Annis bonds with her surroundings. Such is the propinquity between Annis and her environment that this closeness manifests itself in the narrative. Descriptive phrases emerge from the earth she walks on. Such as when she refers to her heritage and the ‘middle mud’ of her skin. This closeness is further established with air, earth and water being represented in spirit form. The spirit of the air takes her grandmother’s name, Aza, and tries to keep Annis safe. The spirits of earth and water have a dark malevolence. They speak beguilingly to her, suggesting she surrender herself to them.
Annis will fight. An awl – made from elephant tusk and passed down from her grandmother – which she keeps in her hair plays a significant role in this fight … but not how one might suspect. Bees are her friends. They’re guides and a consistent motif.
Readers might believe that there have been enough slave narratives, however this comes at a time when some ultra-conservative American politicians seek to remove Black history from US classrooms. A novel as powerful as this, written with such mastery and descriptive control, is the perfect antidote to such calculated antipathy.
Reviewed by Bob Moore
ABOUT THE AUTHOR

Photograph © Beowulf Sheehan
Jesmyn Ward received her MFA from the University of Michigan and has received the MacArthur Genius Grant, a Stegner Fellowship, a John and Renee Grisham Writers Residency, the Strauss Living Prize, and the 2022 Library of Congress Prize for American Fiction.

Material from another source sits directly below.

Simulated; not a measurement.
{"title": "Selective deposition: Ru(tmm)(CO)₃ [tricarbonyl(trimethylenemethane)ruthenium] on a layer of the inhibitor tBuCOOH [pivalic acid] on bare Ru(0001)", "layer": {"each_molecule_binds_by": "tBuCOOH → C₅H₉O₂* + ½ H₂", "molecules_in_the_full_cell": 6, "molecules_per_nm2": 3.8, "note": "The layer is taken as given here, whether or not it would form and last at a process's temperature."}, "notation": "A star marks what is bound to the surface, and an inhibitor's group is written as its formula in square brackets.", "series": [{"series": "Selective deposition: Ru(tmm)(CO)₃ [tricarbonyl(trimethylenemethane)ruthenium] on a layer of tBuCOOH [pivalic acid] on each surface", "what_changes": "the surface"}, {"series": "Selective deposition: each precursor on a layer of tBuCOOH [pivalic acid] on bare Ru(0001)", "what_changes": "the precursor"}, {"series": "Selective deposition: Ru(tmm)(CO)₃ [tricarbonyl(trimethylenemethane)ruthenium] on a layer of each inhibitor on bare Ru(0001)", "what_changes": "the inhibitor"}], "method": {"slab": "The slab was cut from the bulk crystal, with 4 atomic layers. The lowest 2 are held at the bulk's places. Its pattern was then repeated in a wider cell. Learned potentials proposed the layer's packing. For this record DFT relaxed all but the 50 held atoms of the slab's 196 (Ru₁₀₀C₃₀H₅₄O₁₂), in a periodic cell of 13.49 by 13.49 Å at 120° (1.57 nm²) that is 30 Å high. Those atoms and that height are the full layer's.", "dft": "Plane-wave PAW DFT, with a cutoff of 540 eV (around which the plane waves fade out), a 2×2 mesh of k-points shifted from Γ by 0.5 and 0.5 of a step, Gaussian smearing of 0.2 eV and a dipole correction. Each gas is one molecule in a box, at the same cutoff. Structures were converged on r²SCAN+rVV10's own forces, to 0.05 eV/Å, or at worst 0.1, unless a doubt says otherwise, by our optimiser, in which a learned potential only chooses the next point. Each energy is then a single point with a search for lower electronic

She is the historic winner – first woman and first Black American – of two National Book Awards for Fiction for Sing, Unburied, Sing (2017) and Salvage the Bones (2011). She is also the author of the novel Where the Line Bleeds. Her memoir Men We Reaped was a finalist for the National Book Critics Circle Award. The book also won the Chicago Tribune Heartland Prize and the Media for a Just Society Award.
She is currently a professor of creative writing at Tulane University and lives in Mississippi.